If you're set on a new calculator (or not interesting in troubleshooting your Silverlink) my preference would be for the 89Ti since you'll find more and better resources for working with it due to its seniority and wider adoption. The Prizm is an okay device for math (though I don't really like its setup), but there seems to be less interest in programming it overall.
Depends on what languages you wish to learn - I love Casio Prizm for its support of addins written by users in C/C++, lcd resolution, cpu speed, storage memory, 3-pin connection - I wish there was a bit slimmer version but having aaa batteries power option is not bad still
Tari's right, you should be able to find more resources for programming the 89T than for programming the Prizm (fx-CG10/20/50). There used to be a sizable developer community for the TI-68k series (smaller than for the more popular TI-Z80 series); it largely died in 2006-2007, a couple years after the last OS update for the 89T and V200, and never picked back up.

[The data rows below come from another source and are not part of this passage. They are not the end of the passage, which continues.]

{"compound": "Ca2Ga4InZn3", "space_group": "P-4m2, no. 115", "method": "ML-r2SCAN meta-GGA", "interband imaginary permittivity ε″ at 0.5 eV": 39}
{"compound": "ZnLa2Al5", "space_group": "P63/mmc", "method": "ML-r2SCAN meta-GGA", "interband imaginary permittivity ε″ at 0.5 eV": 58}
{"compound": "Ni2YZn2", "space_group": "I4/mmm, no. 139", "method": "ML-r2SCAN meta-GGA", "interband imaginary permittivity ε″ at 0.5 eV": 73}
{"compound": "Al4Ru3Zn", "space_group": "Pmmm, no. 47", "method": "ML-r2SCAN meta-GGA", "interband imaginary permittivity ε″ at 0.5 eV": 28}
formula	space group	method	result
monoclinic U2Sr2TeClF12	P21/c, no. 14	ML-r2SCAN+U	distance to the next conduction band of its spin 0.00 eV
monoclinic In2YSr3O8	Cm, no. 8	ML-r2SCAN+U	electron mass (along c) 3.9 m_e
Chevrel-phase Mo6SnSe8	-	ML-r2SCAN	interband ε2 (3 eV) 15.8
tetragonal Sr3KC2IN14	I4/mmm, no. 139	ML-r2SCAN+rVV10	zero point energy 98 meV/atom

Note that with that amount of money, you could by a Nspire CX CAS, which is effectively the 89T's newest successor, and take advantage of the color screen, higher computing power and newer toolchain. The Nspire series has never run assembly programs directly, but since late February 2010 (for the general public), Ndless always became available sooner or later after a new OS release.
The community of native code developers for the Nspire has belittled a lot.
89T for life. Forget the Prizm (even if it does look nice) Wink
Either get a TI-84+CE or an Nspire. The CE is a better choice because it's slightly cheaper, it's color, and lots of people are developing for it. There's Basic, ICE, C, and ez80 to learn for the CE, starting with Basic, then ICE, and so on.
I find the Nspire CX/CX CAS very nice and it can be programmed in Python, JS, Lua, C, C++, TI-BASIC, ARM9 ASM and maybe more. It does need to be jail broken with ndless to program in these languages (Lua and TI-BASIC are the only ones that do not require it).
Still I doubt many courses will be taught with TI calculators in the UK. Everything seems to be dominated by Casio here - from what you can buy in shops to schools and universities.
It's hard to argue that the 84+CE's a better choice than the Nspire CX (CAS). The Nspire has much more computing power and storage space, and it uses a saner toolchain (standard ARM toolchain, whereas Zilog's broken C -> Z80/eZ80 compiler really sucks).